● WORK ORDER: Please count the lines of the data that contain "direct" and state only the total.

● GIVEN INFORMATION:
--- START ---

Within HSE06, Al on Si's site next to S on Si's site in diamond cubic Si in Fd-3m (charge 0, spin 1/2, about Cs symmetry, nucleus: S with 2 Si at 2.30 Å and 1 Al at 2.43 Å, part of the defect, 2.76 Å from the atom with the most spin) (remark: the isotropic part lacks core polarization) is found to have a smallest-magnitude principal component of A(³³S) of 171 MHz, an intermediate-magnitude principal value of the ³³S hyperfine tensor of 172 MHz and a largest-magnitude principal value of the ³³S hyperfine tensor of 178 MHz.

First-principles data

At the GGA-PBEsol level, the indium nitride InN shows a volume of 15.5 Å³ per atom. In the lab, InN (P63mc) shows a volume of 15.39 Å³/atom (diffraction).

--- END ---
--- START ---

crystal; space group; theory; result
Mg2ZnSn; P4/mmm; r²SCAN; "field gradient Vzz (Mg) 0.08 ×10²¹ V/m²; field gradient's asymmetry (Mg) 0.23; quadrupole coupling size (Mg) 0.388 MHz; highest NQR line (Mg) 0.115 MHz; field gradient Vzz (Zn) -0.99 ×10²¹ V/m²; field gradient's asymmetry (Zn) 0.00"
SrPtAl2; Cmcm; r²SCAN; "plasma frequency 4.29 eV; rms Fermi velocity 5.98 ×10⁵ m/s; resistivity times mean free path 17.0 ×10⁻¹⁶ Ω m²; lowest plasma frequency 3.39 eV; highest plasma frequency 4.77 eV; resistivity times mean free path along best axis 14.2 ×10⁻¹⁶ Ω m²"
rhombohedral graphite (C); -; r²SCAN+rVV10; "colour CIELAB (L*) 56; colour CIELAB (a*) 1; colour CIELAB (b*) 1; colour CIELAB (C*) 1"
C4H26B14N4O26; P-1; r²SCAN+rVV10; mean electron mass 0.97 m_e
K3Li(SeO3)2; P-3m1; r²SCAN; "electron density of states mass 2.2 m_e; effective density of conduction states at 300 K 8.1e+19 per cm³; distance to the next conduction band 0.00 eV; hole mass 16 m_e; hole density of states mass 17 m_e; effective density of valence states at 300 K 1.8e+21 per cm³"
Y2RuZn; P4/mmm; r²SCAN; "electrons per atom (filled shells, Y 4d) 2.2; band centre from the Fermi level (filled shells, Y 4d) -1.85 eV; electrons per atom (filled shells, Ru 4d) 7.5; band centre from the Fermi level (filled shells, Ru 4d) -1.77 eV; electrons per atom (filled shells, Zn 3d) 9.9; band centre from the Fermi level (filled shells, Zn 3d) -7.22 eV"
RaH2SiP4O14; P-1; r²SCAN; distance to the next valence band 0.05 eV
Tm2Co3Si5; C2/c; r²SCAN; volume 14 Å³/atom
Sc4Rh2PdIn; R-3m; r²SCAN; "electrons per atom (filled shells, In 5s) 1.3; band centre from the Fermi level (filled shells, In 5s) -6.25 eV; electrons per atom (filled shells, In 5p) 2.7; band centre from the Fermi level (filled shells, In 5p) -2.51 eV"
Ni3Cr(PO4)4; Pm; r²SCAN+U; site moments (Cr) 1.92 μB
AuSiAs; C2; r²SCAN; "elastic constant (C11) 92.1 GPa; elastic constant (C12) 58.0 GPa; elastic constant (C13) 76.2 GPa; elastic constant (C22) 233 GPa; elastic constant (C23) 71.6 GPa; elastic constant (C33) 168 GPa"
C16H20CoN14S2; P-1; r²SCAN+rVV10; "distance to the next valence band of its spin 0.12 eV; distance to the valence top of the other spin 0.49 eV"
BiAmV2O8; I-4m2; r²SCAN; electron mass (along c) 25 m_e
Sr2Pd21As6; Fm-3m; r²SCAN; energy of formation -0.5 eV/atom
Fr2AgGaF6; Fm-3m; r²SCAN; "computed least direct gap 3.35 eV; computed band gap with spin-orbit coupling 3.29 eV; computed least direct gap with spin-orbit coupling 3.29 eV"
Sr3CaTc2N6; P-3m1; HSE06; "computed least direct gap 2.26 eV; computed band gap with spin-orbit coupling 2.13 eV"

--- END ---
--- START ---

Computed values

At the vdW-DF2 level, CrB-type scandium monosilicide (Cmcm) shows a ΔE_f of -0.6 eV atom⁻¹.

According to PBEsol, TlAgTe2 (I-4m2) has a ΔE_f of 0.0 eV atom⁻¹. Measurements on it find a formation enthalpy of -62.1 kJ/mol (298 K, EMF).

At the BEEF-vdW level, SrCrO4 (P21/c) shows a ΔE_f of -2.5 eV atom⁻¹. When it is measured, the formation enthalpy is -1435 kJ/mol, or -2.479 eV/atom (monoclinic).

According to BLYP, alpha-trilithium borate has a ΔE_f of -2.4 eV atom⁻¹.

--- END ---

● WRITTEN ANSWER: 2